[YOUR INSTRUCTIONS]:
The span to repeat in the listing below runs from the line containing "Ir 1.36 0.785 33.31" to the line containing "Ir -0.001 7.849 33.31", inclusive. Repeat it exactly, and only it.

----------------------------------------

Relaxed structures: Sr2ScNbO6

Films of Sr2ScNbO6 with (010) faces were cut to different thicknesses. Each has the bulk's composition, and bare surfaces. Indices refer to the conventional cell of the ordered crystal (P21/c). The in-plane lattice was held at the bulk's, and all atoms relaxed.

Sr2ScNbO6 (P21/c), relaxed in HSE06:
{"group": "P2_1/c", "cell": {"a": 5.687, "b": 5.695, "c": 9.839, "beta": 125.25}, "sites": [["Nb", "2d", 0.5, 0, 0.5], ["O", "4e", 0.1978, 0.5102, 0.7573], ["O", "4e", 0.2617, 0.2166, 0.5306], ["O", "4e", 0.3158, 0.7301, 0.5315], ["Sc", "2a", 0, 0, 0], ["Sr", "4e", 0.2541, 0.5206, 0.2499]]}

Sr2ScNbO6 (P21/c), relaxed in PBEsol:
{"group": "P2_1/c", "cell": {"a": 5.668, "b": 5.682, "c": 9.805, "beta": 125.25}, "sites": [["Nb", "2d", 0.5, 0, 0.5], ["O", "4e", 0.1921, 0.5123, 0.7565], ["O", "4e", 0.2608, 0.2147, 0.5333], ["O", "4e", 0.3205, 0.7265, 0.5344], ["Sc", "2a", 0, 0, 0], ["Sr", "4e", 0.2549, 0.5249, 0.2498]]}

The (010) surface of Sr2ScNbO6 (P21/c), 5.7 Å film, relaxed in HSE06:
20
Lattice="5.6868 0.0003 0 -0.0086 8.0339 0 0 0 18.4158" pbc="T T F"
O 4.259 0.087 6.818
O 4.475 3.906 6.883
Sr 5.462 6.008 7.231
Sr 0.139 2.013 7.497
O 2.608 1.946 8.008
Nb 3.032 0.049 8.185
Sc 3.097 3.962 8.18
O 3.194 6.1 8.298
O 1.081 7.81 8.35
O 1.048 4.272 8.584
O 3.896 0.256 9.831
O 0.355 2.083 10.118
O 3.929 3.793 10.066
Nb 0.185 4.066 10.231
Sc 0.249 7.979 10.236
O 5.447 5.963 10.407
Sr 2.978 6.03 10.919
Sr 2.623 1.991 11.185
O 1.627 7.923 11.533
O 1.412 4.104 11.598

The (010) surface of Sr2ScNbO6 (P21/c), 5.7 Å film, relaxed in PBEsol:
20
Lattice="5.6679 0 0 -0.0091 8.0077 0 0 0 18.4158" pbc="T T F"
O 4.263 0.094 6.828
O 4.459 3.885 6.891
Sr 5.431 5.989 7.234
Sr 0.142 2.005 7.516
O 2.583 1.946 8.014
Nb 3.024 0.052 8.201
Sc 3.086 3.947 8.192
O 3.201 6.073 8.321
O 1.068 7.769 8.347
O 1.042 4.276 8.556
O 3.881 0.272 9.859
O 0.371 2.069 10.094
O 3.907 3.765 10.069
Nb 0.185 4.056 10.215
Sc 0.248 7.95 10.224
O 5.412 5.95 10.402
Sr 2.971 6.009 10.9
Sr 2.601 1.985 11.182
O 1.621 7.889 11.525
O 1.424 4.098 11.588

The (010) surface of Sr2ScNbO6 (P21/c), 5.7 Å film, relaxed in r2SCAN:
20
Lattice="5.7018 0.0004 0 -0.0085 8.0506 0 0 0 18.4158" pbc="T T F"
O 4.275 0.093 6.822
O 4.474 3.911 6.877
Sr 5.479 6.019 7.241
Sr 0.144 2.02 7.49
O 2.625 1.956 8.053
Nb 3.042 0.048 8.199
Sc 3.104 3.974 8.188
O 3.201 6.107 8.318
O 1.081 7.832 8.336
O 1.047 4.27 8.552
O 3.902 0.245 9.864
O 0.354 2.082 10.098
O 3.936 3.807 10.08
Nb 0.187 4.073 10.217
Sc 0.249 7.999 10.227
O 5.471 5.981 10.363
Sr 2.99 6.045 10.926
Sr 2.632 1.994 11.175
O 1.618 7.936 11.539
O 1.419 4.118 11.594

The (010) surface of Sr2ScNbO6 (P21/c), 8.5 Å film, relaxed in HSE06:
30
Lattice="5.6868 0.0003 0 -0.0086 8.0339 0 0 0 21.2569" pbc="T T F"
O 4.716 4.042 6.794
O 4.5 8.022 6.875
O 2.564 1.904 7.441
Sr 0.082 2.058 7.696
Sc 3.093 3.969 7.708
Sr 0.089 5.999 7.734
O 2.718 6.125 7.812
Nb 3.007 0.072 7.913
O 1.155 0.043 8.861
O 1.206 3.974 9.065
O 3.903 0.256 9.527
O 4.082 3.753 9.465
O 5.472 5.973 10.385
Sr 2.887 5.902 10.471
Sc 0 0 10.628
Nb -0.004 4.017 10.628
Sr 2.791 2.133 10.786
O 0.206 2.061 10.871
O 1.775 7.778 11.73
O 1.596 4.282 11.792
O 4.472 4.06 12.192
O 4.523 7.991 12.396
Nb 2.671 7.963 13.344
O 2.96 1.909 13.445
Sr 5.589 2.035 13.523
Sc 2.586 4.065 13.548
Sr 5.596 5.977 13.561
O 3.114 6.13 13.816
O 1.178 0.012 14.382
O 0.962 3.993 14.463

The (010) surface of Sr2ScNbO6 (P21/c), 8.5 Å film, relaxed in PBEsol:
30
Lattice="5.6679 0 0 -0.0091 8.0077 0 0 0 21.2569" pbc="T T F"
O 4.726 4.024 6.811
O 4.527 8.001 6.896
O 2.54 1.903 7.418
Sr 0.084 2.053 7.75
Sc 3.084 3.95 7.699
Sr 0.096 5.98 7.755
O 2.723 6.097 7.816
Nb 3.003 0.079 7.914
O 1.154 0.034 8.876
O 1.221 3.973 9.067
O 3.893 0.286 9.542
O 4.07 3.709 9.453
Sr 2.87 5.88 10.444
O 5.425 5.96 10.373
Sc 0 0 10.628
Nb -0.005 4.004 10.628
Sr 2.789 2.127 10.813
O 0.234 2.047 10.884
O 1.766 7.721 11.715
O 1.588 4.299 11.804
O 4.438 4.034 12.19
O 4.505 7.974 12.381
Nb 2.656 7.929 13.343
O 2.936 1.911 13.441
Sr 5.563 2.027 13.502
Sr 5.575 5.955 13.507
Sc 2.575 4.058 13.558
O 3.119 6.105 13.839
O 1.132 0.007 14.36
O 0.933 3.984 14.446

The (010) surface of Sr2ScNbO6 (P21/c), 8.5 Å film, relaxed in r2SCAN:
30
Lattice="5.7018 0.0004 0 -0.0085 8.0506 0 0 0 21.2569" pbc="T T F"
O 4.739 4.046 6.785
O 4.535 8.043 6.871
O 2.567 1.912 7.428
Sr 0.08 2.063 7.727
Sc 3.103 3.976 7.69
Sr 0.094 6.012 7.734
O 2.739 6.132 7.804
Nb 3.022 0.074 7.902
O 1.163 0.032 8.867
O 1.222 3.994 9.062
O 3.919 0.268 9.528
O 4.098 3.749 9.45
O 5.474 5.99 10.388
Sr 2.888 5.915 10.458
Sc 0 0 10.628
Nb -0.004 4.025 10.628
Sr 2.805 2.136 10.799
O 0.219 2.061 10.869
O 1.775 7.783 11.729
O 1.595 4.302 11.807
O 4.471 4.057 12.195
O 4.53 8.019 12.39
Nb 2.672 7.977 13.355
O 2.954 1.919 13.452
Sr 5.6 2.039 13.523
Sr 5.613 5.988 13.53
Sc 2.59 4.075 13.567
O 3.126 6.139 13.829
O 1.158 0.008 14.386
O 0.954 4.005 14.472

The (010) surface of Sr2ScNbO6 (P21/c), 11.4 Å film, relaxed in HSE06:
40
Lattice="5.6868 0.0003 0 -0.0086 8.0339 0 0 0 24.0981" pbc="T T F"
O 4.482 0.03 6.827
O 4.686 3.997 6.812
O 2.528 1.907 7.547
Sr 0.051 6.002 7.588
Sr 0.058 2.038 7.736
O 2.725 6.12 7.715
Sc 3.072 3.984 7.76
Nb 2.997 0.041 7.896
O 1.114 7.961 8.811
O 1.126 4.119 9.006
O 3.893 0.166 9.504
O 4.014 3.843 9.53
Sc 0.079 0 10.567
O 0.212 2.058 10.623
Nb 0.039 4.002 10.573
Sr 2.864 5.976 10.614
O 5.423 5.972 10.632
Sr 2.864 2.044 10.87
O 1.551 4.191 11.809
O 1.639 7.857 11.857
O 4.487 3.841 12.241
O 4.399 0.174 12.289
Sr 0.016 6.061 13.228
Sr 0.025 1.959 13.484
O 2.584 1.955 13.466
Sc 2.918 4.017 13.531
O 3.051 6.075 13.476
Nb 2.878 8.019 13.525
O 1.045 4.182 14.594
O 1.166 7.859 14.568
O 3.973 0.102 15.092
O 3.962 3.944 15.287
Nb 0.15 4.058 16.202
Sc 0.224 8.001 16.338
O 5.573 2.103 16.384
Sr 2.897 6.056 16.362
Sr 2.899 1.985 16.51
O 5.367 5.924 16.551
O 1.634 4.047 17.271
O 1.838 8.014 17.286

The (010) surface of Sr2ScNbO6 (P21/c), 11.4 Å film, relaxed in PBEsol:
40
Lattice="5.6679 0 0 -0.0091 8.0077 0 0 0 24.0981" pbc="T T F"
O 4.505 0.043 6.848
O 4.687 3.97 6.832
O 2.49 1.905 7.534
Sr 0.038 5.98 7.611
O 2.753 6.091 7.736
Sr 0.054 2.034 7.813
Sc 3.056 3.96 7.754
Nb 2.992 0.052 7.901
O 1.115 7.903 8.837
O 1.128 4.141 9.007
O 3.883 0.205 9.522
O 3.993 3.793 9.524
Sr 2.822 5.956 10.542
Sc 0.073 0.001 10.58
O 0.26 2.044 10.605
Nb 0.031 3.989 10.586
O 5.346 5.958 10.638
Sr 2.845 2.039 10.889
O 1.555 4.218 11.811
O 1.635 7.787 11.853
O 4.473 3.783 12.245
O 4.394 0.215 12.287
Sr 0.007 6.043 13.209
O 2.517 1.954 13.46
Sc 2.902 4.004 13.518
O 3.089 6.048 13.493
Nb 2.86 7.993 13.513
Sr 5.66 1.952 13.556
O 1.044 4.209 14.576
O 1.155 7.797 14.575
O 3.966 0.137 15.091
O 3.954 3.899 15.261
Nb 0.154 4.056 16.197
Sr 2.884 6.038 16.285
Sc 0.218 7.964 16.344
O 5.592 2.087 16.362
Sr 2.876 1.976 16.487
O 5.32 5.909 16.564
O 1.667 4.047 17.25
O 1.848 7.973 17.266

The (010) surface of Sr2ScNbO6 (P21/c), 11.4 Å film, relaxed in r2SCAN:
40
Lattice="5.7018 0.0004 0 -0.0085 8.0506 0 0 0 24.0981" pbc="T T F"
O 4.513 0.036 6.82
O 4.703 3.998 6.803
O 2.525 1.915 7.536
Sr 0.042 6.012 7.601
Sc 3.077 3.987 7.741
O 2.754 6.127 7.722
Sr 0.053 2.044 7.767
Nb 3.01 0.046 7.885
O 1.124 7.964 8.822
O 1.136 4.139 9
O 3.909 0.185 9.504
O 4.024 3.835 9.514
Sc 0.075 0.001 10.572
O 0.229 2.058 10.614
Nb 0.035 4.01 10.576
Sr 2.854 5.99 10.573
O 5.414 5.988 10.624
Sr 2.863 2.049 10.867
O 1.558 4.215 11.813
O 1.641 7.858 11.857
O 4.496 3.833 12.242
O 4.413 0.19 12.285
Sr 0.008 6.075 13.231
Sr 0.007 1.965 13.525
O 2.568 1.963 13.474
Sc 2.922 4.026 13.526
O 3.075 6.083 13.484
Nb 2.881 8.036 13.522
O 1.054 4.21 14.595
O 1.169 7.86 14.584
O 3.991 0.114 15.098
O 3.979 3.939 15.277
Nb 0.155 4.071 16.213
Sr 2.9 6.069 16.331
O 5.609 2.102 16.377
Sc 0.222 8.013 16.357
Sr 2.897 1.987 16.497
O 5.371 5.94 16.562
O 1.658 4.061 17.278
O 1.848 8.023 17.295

----------------------------------------

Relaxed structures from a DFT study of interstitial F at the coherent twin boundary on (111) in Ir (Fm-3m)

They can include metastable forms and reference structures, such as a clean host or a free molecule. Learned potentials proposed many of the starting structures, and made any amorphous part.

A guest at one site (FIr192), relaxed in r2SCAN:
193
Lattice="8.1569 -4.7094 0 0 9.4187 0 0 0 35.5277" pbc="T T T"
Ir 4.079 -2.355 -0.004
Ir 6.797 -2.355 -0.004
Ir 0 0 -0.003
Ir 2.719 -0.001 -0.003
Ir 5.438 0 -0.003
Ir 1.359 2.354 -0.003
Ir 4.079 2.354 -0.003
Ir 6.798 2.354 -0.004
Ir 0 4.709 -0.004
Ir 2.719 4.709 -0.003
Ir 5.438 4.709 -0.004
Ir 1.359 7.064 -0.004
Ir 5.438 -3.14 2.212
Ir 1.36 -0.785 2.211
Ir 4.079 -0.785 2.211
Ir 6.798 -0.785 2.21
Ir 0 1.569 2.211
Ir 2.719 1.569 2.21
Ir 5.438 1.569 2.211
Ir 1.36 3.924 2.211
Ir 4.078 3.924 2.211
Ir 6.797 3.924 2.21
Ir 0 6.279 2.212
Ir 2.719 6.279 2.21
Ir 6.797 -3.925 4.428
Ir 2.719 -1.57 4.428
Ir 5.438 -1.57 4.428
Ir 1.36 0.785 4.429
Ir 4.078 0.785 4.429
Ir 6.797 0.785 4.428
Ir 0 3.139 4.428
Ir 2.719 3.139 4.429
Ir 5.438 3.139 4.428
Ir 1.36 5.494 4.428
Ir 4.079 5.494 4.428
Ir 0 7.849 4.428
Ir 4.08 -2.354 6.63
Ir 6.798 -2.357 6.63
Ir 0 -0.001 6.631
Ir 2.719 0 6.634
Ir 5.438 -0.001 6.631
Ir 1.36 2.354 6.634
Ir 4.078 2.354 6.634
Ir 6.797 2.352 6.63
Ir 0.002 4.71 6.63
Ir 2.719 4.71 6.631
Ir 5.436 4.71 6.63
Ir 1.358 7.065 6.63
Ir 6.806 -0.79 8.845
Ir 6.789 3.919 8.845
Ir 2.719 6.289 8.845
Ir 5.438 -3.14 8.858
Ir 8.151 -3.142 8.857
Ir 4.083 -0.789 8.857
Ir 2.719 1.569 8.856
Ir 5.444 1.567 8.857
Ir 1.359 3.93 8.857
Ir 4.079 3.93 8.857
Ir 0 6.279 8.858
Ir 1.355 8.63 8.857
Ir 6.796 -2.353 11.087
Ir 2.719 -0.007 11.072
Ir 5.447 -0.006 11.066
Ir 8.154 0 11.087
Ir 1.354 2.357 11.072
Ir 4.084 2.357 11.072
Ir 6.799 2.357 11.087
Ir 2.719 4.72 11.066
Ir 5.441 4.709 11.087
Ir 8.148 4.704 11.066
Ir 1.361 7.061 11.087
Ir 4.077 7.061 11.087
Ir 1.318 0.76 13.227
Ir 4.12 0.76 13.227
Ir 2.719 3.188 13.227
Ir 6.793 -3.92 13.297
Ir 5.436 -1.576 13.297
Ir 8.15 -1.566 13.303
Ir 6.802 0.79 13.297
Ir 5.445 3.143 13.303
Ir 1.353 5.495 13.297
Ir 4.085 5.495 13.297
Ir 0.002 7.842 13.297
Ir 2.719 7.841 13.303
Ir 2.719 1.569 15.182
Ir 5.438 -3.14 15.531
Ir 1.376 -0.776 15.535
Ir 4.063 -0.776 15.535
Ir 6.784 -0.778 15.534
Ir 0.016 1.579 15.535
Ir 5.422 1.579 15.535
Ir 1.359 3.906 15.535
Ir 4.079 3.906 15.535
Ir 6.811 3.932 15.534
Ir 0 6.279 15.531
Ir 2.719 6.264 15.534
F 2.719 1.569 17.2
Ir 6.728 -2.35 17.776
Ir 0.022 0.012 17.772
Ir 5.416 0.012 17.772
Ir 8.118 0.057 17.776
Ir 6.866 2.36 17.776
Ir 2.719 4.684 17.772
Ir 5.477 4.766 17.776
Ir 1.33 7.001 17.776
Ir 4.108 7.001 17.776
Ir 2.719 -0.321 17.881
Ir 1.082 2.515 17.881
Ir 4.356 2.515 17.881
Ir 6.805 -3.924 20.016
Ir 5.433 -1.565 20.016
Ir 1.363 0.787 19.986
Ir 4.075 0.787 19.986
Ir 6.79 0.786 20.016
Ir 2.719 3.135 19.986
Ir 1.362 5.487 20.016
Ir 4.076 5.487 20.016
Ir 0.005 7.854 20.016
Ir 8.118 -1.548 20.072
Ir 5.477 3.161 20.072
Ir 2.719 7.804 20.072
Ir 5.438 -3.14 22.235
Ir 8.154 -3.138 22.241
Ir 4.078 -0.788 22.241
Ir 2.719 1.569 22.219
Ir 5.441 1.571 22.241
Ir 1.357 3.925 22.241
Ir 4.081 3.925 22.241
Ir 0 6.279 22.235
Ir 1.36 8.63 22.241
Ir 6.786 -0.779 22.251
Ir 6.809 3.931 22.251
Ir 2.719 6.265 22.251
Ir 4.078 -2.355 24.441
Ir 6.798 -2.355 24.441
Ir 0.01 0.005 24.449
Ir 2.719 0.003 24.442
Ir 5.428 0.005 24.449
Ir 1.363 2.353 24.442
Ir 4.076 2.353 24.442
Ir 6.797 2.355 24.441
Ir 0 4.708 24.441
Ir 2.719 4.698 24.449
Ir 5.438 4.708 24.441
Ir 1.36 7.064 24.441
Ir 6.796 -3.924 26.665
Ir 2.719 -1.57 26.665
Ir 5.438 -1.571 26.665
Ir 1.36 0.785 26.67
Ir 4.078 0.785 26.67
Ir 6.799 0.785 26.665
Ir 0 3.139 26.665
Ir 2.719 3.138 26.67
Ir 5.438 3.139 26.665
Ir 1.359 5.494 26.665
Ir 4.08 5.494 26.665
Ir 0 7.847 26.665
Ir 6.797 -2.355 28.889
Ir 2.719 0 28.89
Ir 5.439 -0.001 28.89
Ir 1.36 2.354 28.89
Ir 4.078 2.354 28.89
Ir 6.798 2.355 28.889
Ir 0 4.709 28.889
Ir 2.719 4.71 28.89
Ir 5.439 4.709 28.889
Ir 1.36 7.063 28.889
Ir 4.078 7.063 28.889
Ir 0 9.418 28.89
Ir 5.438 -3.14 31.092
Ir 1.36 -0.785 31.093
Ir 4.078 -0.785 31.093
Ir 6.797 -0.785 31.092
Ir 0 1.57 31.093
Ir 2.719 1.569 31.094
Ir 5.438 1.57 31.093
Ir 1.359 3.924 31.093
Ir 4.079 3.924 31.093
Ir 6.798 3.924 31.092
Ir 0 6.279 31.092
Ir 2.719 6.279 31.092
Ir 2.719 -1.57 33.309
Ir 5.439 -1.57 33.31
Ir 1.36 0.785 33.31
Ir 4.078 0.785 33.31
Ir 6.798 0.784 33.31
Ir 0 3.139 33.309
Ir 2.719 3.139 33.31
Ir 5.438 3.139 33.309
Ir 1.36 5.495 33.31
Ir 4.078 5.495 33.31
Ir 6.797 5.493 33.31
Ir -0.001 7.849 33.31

----------------------------------------

[SOLVED EXERCISE]:
Ir 1.36 0.785 33.31
Ir 4.078 0.785 33.31
Ir 6.798 0.784 33.31
Ir 0 3.139 33.309
Ir 2.719 3.139 33.31
Ir 5.438 3.139 33.309
Ir 1.36 5.495 33.31
Ir 4.078 5.495 33.31
Ir 6.797 5.493 33.31
Ir -0.001 7.849 33.31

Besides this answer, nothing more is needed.